• _Exercise description_
According to the text about Ubuntu 8, to which operating system did the writer revert after trying earlier Linux distributions?

• _Text excerpt_
I have tried Fedora Core 4, Ubuntu 5, 6, and 7 and Mepis 5 on my home computer. Each had limitations for me or my wife that caused us to revert to Windows XP. I'm a fairly novice Linux user, but I do use the Linux command line every day when working with web servers as a web developer.
So I installed Ubuntu 8 and have been very impressed. The following is a list of things that were often troublesome in previous versions but are very easy in Ubuntu 8.
- Getting the graphics driver to work properly
- Printer support
- Installing Flash on Firefox
- Reading PDF files
- Using an instant messenger
- Using Windows apps (Wine 1.0 FTW!)
- Opening archives (zip, tar.gz, etc.)
- Playing mp3s
- Playing video files
- Enabling the media keys on my keyboard (e.g. volume up/down)
- Installing and uninstalling applications
- Burning CDs & DVDs
- Reading and writing to NTFS volumes (to copy my data to the ext3 partition)
- Searching for files
- Finding applications easily under the "start" bar
I'm excited to see Linux really coming into its own on the Desktop. With Vista built on top of Windows NT and the next version of Windows supposedly doing the same--perhaps the end is near for Windows.
Perhaps our children will ask "Microsoft used to make more than MS Office?"

• _Recorded data_
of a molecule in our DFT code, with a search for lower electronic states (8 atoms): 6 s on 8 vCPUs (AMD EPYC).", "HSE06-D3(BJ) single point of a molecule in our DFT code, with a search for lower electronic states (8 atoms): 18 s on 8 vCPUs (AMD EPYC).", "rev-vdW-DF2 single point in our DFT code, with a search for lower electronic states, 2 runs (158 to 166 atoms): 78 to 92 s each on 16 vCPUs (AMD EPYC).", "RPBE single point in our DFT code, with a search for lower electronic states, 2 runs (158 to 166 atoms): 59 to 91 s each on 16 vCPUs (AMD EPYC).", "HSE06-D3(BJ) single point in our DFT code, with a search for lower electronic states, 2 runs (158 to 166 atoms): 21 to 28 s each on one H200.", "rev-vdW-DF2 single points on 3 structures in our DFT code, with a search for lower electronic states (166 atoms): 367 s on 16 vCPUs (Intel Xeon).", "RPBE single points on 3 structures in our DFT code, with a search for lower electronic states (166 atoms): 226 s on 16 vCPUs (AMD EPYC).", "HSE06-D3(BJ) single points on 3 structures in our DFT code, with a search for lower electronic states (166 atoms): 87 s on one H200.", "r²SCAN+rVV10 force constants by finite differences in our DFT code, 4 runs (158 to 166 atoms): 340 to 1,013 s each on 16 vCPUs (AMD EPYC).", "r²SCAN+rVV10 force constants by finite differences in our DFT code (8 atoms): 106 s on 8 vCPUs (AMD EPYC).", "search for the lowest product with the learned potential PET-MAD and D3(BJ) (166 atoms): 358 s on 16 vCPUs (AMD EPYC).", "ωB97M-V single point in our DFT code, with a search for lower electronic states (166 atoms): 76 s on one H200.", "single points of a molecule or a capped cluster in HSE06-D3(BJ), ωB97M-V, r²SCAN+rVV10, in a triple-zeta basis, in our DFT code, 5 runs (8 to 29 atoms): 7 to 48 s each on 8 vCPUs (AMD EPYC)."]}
--
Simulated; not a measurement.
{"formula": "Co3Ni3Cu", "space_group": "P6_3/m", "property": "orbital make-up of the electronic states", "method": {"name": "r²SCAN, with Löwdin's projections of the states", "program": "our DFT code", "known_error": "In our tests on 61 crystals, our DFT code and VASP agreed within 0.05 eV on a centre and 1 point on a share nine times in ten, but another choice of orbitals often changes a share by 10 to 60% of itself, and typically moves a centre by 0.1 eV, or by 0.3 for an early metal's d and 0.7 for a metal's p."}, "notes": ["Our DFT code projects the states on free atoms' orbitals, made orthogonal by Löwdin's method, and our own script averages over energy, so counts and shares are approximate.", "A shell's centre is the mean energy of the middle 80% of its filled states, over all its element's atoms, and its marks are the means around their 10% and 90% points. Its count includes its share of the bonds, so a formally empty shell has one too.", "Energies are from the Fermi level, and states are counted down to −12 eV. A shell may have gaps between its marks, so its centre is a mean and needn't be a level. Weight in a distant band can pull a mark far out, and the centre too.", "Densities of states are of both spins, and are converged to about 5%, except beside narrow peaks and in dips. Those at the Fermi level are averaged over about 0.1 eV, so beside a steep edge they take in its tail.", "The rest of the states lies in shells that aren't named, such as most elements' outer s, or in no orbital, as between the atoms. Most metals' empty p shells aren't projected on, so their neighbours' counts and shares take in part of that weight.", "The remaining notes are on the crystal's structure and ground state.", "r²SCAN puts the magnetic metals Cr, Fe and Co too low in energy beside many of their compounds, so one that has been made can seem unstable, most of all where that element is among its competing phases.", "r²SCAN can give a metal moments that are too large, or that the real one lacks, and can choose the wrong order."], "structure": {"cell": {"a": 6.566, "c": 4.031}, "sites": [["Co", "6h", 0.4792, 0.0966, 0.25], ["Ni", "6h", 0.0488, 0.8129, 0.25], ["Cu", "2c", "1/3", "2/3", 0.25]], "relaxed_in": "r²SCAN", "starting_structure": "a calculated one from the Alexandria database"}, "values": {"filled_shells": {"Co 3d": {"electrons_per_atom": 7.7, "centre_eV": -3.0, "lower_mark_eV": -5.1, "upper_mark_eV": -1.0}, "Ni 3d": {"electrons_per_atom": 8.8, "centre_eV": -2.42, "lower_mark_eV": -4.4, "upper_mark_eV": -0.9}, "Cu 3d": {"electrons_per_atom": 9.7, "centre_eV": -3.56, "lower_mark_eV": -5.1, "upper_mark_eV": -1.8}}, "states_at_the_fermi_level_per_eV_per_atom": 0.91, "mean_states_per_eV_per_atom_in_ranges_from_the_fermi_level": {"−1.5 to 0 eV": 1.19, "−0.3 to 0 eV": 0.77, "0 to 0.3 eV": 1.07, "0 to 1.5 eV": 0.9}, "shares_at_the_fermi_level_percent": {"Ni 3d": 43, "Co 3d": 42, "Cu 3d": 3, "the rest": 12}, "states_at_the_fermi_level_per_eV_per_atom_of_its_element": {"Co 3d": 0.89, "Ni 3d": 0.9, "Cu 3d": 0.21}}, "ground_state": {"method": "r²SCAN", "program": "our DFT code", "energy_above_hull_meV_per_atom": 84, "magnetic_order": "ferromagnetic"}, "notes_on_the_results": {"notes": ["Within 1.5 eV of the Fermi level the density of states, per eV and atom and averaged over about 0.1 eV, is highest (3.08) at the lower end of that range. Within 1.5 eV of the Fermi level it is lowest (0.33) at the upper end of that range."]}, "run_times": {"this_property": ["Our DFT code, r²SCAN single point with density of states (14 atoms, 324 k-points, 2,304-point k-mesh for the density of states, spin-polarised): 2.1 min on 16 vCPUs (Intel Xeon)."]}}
* * *
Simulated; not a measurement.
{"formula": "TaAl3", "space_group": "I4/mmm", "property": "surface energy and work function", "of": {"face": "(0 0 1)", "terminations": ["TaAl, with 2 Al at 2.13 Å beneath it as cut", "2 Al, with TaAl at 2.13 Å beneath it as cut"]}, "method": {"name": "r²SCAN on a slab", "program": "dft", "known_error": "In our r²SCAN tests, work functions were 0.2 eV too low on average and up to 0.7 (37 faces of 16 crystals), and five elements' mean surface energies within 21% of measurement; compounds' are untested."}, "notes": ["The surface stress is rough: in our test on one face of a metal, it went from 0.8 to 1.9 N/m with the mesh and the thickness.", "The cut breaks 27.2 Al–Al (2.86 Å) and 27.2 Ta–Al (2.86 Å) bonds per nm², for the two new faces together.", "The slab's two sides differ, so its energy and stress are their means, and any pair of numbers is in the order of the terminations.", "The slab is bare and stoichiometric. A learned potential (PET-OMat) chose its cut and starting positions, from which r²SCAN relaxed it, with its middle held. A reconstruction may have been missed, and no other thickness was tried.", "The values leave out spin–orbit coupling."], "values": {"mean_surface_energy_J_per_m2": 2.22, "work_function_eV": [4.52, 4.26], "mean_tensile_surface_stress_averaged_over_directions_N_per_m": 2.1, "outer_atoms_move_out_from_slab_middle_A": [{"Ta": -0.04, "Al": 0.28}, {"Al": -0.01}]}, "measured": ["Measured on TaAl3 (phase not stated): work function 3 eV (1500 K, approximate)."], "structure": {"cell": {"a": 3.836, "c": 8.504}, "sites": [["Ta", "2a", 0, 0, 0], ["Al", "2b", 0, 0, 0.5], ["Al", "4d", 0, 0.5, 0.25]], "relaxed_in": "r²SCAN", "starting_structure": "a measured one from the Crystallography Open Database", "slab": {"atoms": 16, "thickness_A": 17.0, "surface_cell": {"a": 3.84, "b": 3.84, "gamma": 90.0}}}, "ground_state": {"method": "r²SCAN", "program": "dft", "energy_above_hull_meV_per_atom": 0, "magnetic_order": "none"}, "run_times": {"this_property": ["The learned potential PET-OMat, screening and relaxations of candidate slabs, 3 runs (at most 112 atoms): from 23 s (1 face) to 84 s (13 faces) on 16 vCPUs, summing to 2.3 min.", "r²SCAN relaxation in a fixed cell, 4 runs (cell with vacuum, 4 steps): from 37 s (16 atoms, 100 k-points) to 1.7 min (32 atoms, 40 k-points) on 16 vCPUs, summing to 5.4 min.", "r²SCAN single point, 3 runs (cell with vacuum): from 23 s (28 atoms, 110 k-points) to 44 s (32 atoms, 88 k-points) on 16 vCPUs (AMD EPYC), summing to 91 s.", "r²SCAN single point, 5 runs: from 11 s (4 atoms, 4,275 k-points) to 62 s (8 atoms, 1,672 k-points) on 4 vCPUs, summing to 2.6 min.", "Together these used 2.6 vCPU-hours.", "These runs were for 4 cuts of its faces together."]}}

• _Response_
Windows XP.